On “Izzy Stradlin And The Ju Ju Hounds”, Stradlin leaves his GnR-past behind (no great loss – for him), and presents himself as a rock guitarist in the vein of the Faces and the Stones, but with a style all of his own.
This is a wonderful rock n’ roll album, plain and simple, and worth all of five stars. It continues to grow on me, and I’ve had it ever since it came out some thirteen years ago.
It may be lacking the obvious pop hit, but the quality of the songs is so high all the way through, not a single truly weak moment in sight. All in all, a real testament to Izzy Stradlin’s abilities as a songwriter, a guitarist, an arranger, and a producer.
The album contains a mixture of bluesy rockers (including a faithful cover of Ronnie Wood’s “Take A Look At The Guy”), ballads, and even a reggae-cover, Frederic ‘Toots’ Hibbert and the Maytal’s “Pressure Drop”.
On “Ju Ju Hounds”, Stradlin has surrounded himself with an extremely competent backing band, including former Georgia Satelites-guitarist Rick Richards, drummer Charlie Quintana, and the Faces’ keyboardist Ian McLagan playing piano and Hammond B3 organ.
And the results are terrific.
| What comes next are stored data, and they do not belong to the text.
Relaxed point defects in EuB2O4 (C2/c)

Each is one defect in a periodic cell, named by the atoms that it adds and removes. Nearby atoms may have rearranged, and its site needn't be the most stable one. Unless it was free, the lattice is the bulk crystal's, which may come from another functional.

One B vacancy (B31Eu16O64, net moment 109 μB), relaxed in r2SCAN:
111
Lattice="-0.8953 8.7751 4.9982 -0.8953 -8.7751 4.9982 11.8723 0 14.9696" pbc="T T T"
O 0.487 -1.439 2.663
Eu 1.112 1.2 2.738
O 1.299 -3.243 3.988
O 1.33 3.149 4.158
O 2.793 -0.12 4.333
O 0.092 1.386 5.141
Eu 0.566 -1.245 5.227
B 0.748 2.579 5.263
B 3.357 0.006 5.732
O 0.875 -5.571 6.477
O 0.908 3.175 6.489
B 1.705 -4.358 6.713
O 0.868 -3.154 6.664
B 1.702 4.413 6.715
O 0.838 5.593 6.654
O 2.331 0.047 6.836
B 4.342 -1.808 7.184
O -0.388 -1.414 7.667
Eu 0.162 1.206 7.737
B 0.278 -2.604 7.772
B 0.248 6.138 7.768
O 2.278 -4.468 8.109
O 2.293 4.333 8.104
B 2.914 -0.04 8.228
O 3.78 -1.216 8.294
O 3.706 1.203 8.451
O 0.423 -3.21 8.991
B 1.261 -4.415 9.215
O 0.52 3.099 9.173
B 1.273 4.347 9.219
O 1.899 -0.116 9.343
Eu 4.041 -3.167 9.688
B 3.857 1.799 9.677
Eu 4.035 5.61 9.743
O 4.503 -5.779 9.781
O 4.509 2.998 9.788
Eu -0.291 -1.224 10.245
O -0.775 1.367 10.161
B -0.133 2.576 10.257
O 1.834 -4.295 10.607
O 1.839 4.485 10.613
B 2.48 0.002 10.729
O 3.265 -7.535 10.78
O 3.295 1.224 10.788
O 3.332 -1.196 10.963
O 3.317 7.597 10.964
O 7.265 -1.232 11.47
O 7.149 1.185 11.623
B 8.037 0.021 11.687
O 1.457 0.036 11.837
Eu 3.502 -5.584 12.197
B 3.484 -1.803 12.185
Eu 3.555 3.201 12.204
O 4.146 -2.995 12.295
O 4.034 5.75 12.284
O 5.945 -5.801 12.624
O 5.985 2.983 12.638
B 6.607 1.768 12.738
Eu 6.707 -3.23 12.756
O 8.626 -0.051 13.083
B 2.033 -0.053 13.23
O 2.898 -1.238 13.293
O 2.831 1.184 13.451
O 6.669 -7.634 13.95
O 6.723 1.147 13.952
O 6.781 7.505 14.13
O 8.411 -4.61 14.245
O 6.815 -1.265 14.152
B 7.602 -0.025 14.2
Eu 10.364 1.437 14.549
O 8.119 4.02 14.593
B 2.957 1.797 14.671
O 10.929 -1.416 14.803
O 5.578 -3.035 15.104
Eu 6.153 -5.616 15.211
O 5.582 5.725 15.174
B 6.221 6.933 15.239
B 6.235 -1.848 15.262
Eu 6.125 3.142 15.252
O 8.157 0.138 15.589
B 8.878 -4.502 15.691
B 8.855 4.353 15.728
O 9.662 -3.191 15.785
O 9.882 3.261 15.996
O 7.744 -4.574 16.481
O 6.401 -1.257 16.483
O 6.186 1.157 16.609
B 7.123 0.019 16.689
O 7.922 4.388 16.92
Eu 9.859 -1.167 17.125
B 10.207 -6.16 17.185
O 10.577 1.341 17.228
B 9.989 2.588 17.168
B 5.652 1.742 17.727
Eu 6.496 -3.38 17.898
O 7.693 0.018 18.078
B 8.535 4.285 18.231
O 10.276 -5.552 18.347
O 9.448 3.121 18.3
O 8.638 -2.624 18.369
O 9.349 5.525 18.477
B 6.666 -0.033 19.181
B 9.123 -2.413 19.584
Eu 9.404 1.185 19.682
B 9.397 6.133 19.704
O 10.004 -1.329 19.828
O 7.25 0.108 20.567
O 8.713 -3.124 20.702
O 8.931 3.138 20.95
O 9.649 1.203 22.131
Eu 8.989 -1.255 22.192

Relaxed structures from a DFT study of WO2Cl2 (Pmc21)

They can include metastable forms and reference structures, such as a clean host or a free molecule. Learned potentials proposed many of the starting structures, and made any amorphous part.

A crystal (WO2Cl2), relaxed in rev-vdW-DF2:
{"group": "Pmc2_1", "cell": {"a": 8.06, "b": 3.881, "c": 7.662}, "sites": [["Cl", "4c", 0.2828, 0.0162, 0.047], ["O", "2a", 0, 0.0064, 0.2828], ["O", "2a", 0, 0.4922, 0.0308], ["W", "2a", 0, 0.0531, 0.5145]]}
Relaxed structures: Nb2O5

In Nb2O5 at 7.5 GPa, every O atom was replaced by S or Se. Each began in the structure of Nb2O5, and the atoms and the lattice relaxed at 7.5 GPa within its symmetry.

Nb2S5 (I4/mmm), at 7.5 GPa, relaxed in PBEsol (VASP):
{"group": "I4/mmm", "cell": {"a": 6.542, "c": 7.612}, "sites": [["Nb", "4e", 0, 0, 0.2828], ["S", "2a", 0, 0, 0], ["S", "8f", 0.25, 0.25, 0.25]]}

Nb2Se5 (I4/mmm), at 7.5 GPa, relaxed in PBEsol (VASP):
{"group": "I4/mmm", "cell": {"a": 6.683, "c": 7.564}, "sites": [["Nb", "4e", 0, 0, 0.3356], ["Se", "2a", 0, 0, 0], ["Se", "8f", 0.25, 0.25, 0.25]]}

Stradlin’s vocal delivery is somewhere in between the nasal whine of Bob Dylan and the hoarse whisper of Keith Richards, but his range is actually not at all bad, and his voice is more powerful than you would expect if you’ve only ever heard him do “Dust n’ Bones” and “14 Years” with Guns n’ Roses.
The opening track, “Somebody Knockin’”, is a sturdy, mid-tempo rocker worthy of the Stones, and it is followed by the Ju Ju Hounds’ hard-rockin cover of “Pressure Drop”, with a catchy instrumental reggae-coda, complete with Izzy Stradlin himself humming along to the syncopated beat.
Then comes a folksy little tune, “Time Gone By”, which feels like a ballad but is really mid-tempo, and ringing with mandolins and hand-claps, and the absolute highlight of Stradlin’s solo career, the song that should’ve become a classic, but inexplicably never did:
“Shuffle It All” starts off with a bluesy bass riff, then come the guitars, and finally the drums and the Hammond B3 kicks in, driving the song along. This is one of the best, grooviest rock shuffles I have ever heard, and the Rolling Stones would’ve been proud had they written it.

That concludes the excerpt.